**Exercise requirements**
Give again the lines of the data from its first line through the line with "A: The Voigt–Reuss–Hill". Change nothing.

[Dataset entries]
+===+
Task: estimate the DFT-PBE result for Mn3IrC (space group P-4m2).
Answer: volume 11 A^3/atom

Task: estimate the DFT-PBE result for Sc<sub>3</sub>GaN<sub>4</sub> (space group R-3m) (biaxially strained by -2.4% in the (0001) plane).
Answer: elastic strain energy 19.75 meV/atom and mean in-plane stress (negative in compression) -12.33 GPa

Task: estimate the BLYP result for Pd<sub>2</sub>Si (space group Fm-3m) (biaxially strained by +1% in the (001) plane).
Answer: volume 17 A^3/atom
When unstrained Pd2Si (P-62m) is measured, the volume is 13.94 Å³/atom (diffraction).

Task: estimate the AM05+U result for HfVS<sub>4</sub> (space group Pc).
Answer: largest local magnetic moment (spin contribution) 1.393 μ_B

Q: What does DFT-r2SCAN give for Bi<sub>2</sub>FeAlO<sub>6</sub> (space group R3) (ε<sub>biax</sub> = +3% in the (0001) plane, all other strains zero) (remark: not the ground state; doubtful: two programs disagree under PBEsol)?
A: The electron effective mass m* is 2.54 m₀.

Q: What does SevenNet-l3i5 (machine-learned potential) give for zinc-blende ZnO?
A: The Voigt–Reuss–Hill shear modulus is 39.08 GPa, the isotropic Young's modulus in the Voigt–Reuss–Hill (VRH) scheme is 107.0 GPa, the C11 is 161.0 GPa, the C12 is 123.3 GPa and the C44 is 63.38 GPa.
When ZnO (P63mc) is measured, the Young's modulus is 123.6 GPa (single crystal, 298 K). When ZnO (wurtzite, P63mc) is measured, the shear modulus is 46.3 GPa (single crystal, 298 K, Hill average from single-crystal constants, ultrasonic pulse).

Task: estimate the DFT-PBEsol result for CaCdZn<sub>2</sub>O<sub>4</sub> (space group Amm2).
Answer: volume 15 A^3/atom

Task: estimate the DFT-PBEsol result for inverse trirutile Cr<sub>2</sub>WO<sub>6</sub> (ferromagnetic (100) sheets with alternating magnetization).
Answer: crystallographic density D<sub>x</sub> 6.973 g/cm³ and average distance from each atom to its closest neighbor 1.930 Å
Measurements on Cr2WO6 (P42/mnm) find a density of 6680 kg/m³.

Q: What does DFT-r2SCAN give for Mg4PbP2Bi2 (space group P4/mmm)?
A: The N(E) within ~0.2 eV of E<sub>F</sub> is 0.559 states/eV per atom.

Task: estimate the DFT-r2SCAN result for Pd<sub>2</sub>LiBi (space group Pm-3m) (remark: doubtful: it includes the strain energy of another functional's geometry).
Answer: E<sub>form</sub> -0.3 eV atom⁻¹

Task: estimate the DFT-PBE result for K<sub>2</sub>TlIn (space group F-43m) (-1.6% [110] uniaxial strain).
Answer: N(E) within ~0.2 eV of E<sub>F</sub> 0.254 states/eV per atom, mean carrier speed at the Fermi energy 5.378 10⁵ m/s, elastic strain energy 0.482 meV/atom and σ (uniaxial, tension positive) -0.229 GPa

Q: What does r2SCAN+rVV10 give for C (space group R-3m) (starting from R-3m structure 2)?
A: The energy per atom referenced to the P63/mmc structure is 6.70 meV/atom.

Computed values

At the r2SCAN+rVV10 level, Tl3CrS3 (P21/m) shows an energy above the convex hull of 10 meV atom⁻¹, an atomisation energy per atom of 3.52 eV per atom, a crystal density of 7.55 g/cm³ and a formation enthalpy with spin-orbit coupling of -0.609 eV per atom.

DFT results

Li2MgCdAs2 [P-4m2] by revTPSS → average volume per atom 19.9 A^3/atom
AlAg₂ [No. 225] by BLYP → average volume per atom 21.2 A^3/atom
Al₃BP₃As [No. 25], biaxially strained by +0.5% in the (001) plane by GFN1-xTB (tight binding) → average volume per atom 19.0 A^3/atom
InCsC₂S₆ [No. 148] by r2SCAN → average volume per atom 26.9 A^3/atom
Ti2NiAu [P4mm], +2.4% biaxial strain in the (100) plane by r2SCAN → average volume per atom 15.4 A^3/atom
white tin (Sn) by TPSS → average volume per atom 27.6 A^3/atom [observed: volume 27.05 Å³/atom (diffraction)]
Sb₂S₂Se [No. 166], at 4.5 GPa by CHGNet 0.3.0+D3(BJ) (machine-learned potential) (remark: doubtful: it relaxed to a cell whose proportions differ from the given one's by over 8%) → average volume per atom 21.7 A^3/atom
D022 Al₃V, uniaxial strain ε = -1.6% along [100] by PBEsol → average volume per atom 14.3 A^3/atom
CoRhFeSi [No. 216], uniaxial strain ε = -1% along [001] by rev-vdW-DF2 → average volume per atom 12.0 A^3/atom
3R-TaSe₂, at 6 GPa by BEEF-vdW → average volume per atom 20.6 A^3/atom [observed: TaSe2 (P63/mmc) at ambient pressure: volume 21.67 Å³/atom (diffraction)]
L12 CuAu₃, uniaxial strain ε = -3% along [111] by PET-OMAD-S (machine-learned potential) → average volume per atom 15.6 A^3/atom [observed: unstrained CuAu3 (Pm-3m): volume 15.76 Å³/atom (diffraction)]
GaAuCoTi [No. 119], at 4 GPa by PBEsol → average volume per atom 13.8 A^3/atom
Sc5BN6 [P2/m] by PBEsol → average volume per atom 10.4 A^3/atom
Pt7Ni [Fm-3m], +2% biaxial strain in the (001) plane by PBEsol → average volume per atom 14.8 A^3/atom
AlLaSi [No. 187] by HSE06 → average volume per atom 22.8 A^3/atom
NbHf₃C₂N₂ [No. 123] by r2SCAN+SOC → average volume per atom 11.7 A^3/atom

Calculated properties

According to r2SCAN, LaIr3AuB (space group P6/mmm) has a colour parameter L* of 75, an a* of 7, a colour coordinate b* of -1 and a CIE 1976 a,b chroma of 7.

Calculated properties

Mo3Rh2Cu3 [Amm2] by PBEsol => lattice constant a 4.258 Å, unit-cell edge length b 5.484 Å, c 9.307 Å, mass per unit volume 10.46 g/cm3, mean NN distance 2.601 Å
MgSc2In [P4/mmm, No. 123] by PBEsol => electron-phonon resistivity at 300 K 26.9 μΩ-cm
AuNO3 [R-3c, No. 167] by PBEsol => m_e* 0.75 mₑ
Ir3In2Al [P4/mmm, No. 123] by PBEsol => DOS near E_F (about ±0.2 eV) 0.325 states/eV per atom
La2AgGa3 [P3m1, No. 156], P = 1.5 GPa by r²SCAN => DOS near E_F (about ±0.2 eV) 0.231 states/eV per atom
TiAg2Zn [I4/mmm, No. 139] by revTPSS => enthalpy of formation -0.03 eV atom⁻¹
LaPdInGa2 [F222, No. 22] by r²SCAN+D3(BJ) => DOS near E_F (about ±0.4 eV) 0.435 states/eV per atom
AgHg2ScSe3S [Cm, No. 8] by AM05 (remark: doubtful: it includes the strain energy of another functional's geometry) => enthalpy of formation -0.56 eV atom⁻¹
Ge2P3N [P2_1, No. 4] by HSE06 => calculated bandgap energy 0.00 eV
VPtGa2 [P4/mmm, No. 123] by r²SCAN => basal-plane ρλ 12.20 10⁻¹⁶ Ω m², ρ_0λ along c 9.111 10⁻¹⁶ Ω m²
Sc2GaAlN4 [P3m1, No. 156] by RPA@r²SCAN => enthalpy of formation -1.36 eV atom⁻¹
Bi4O7 [P-1], +2% biaxial strain in the (001) plane by PBEsol (remark: doubtful) => static k value 40.8
ZrAg5 [Cmmm] by PET-OMat-S (machine-learned potential) => mean atomic volume 18.6 A^3/atom
Ti2N2O [I4/mmm, No. 139] by PBEsol (remark: doubtful) => mean clamped-ion dielectric constant 9.440, c-axis κ_lat at room temperature 21.60 W/m·K, mean long-wavelength refractive index 3.072
ordered Ta0.5Nb0.5P2 [P1, No. 1] by HSE06 => calculated bandgap energy 0.00 eV
ordered Na0.5Li0.5H [P4/mmm, No. 123] by PBEsol => bulk modulus B_0 29 GPa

Calculated properties

LiFeHf2O6 in R3 by r2SCAN -> largest atomic spin magnetic moment 4.069 μB
VInSbF6 in P3, +1% isotropic strain within the (0001) plane by SCAN+rVV10 -> largest atomic spin magnetic moment 2.655 μB
Tl2MnSnS4 in I-42m by CAM-B3LYP (remark: doubtful: the result may have an error that comes from the set-up or the analysis) -> largest atomic spin magnetic moment 4.512 μB
manganese hexafluorotitanate in P-1 by MS1 -> largest atomic spin magnetic moment 4.592 μB
europium dicarbide in I4/mmm, +1% isotropic strain within the (001) plane by r2SCAN -> largest atomic spin magnetic moment 6.644 μB, E_strain 1.449 meV/atom, ⟨σ_∥⟩ (tension positive) 1.385 GPa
+===+
**Response to this task**
Task: estimate the DFT-PBE result for Mn3IrC (space group P-4m2).
Answer: volume 11 A^3/atom

Task: estimate the DFT-PBE result for Sc<sub>3</sub>GaN<sub>4</sub> (space group R-3m) (biaxially strained by -2.4% in the (0001) plane).
Answer: elastic strain energy 19.75 meV/atom and mean in-plane stress (negative in compression) -12.33 GPa

Task: estimate the BLYP result for Pd<sub>2</sub>Si (space group Fm-3m) (biaxially strained by +1% in the (001) plane).
Answer: volume 17 A^3/atom
When unstrained Pd2Si (P-62m) is measured, the volume is 13.94 Å³/atom (diffraction).

Task: estimate the AM05+U result for HfVS<sub>4</sub> (space group Pc).
Answer: largest local magnetic moment (spin contribution) 1.393 μ_B

Q: What does DFT-r2SCAN give for Bi<sub>2</sub>FeAlO<sub>6</sub> (space group R3) (ε<sub>biax</sub> = +3% in the (0001) plane, all other strains zero) (remark: not the ground state; doubtful: two programs disagree under PBEsol)?
A: The electron effective mass m* is 2.54 m₀.

Q: What does SevenNet-l3i5 (machine-learned potential) give for zinc-blende ZnO?
A: The Voigt–Reuss–Hill shear modulus is 39.08 GPa, the isotropic Young's modulus in the Voigt–Reuss–Hill (VRH) scheme is 107.0 GPa, the C11 is 161.0 GPa, the C12 is 123.3 GPa and the C44 is 63.38 GPa.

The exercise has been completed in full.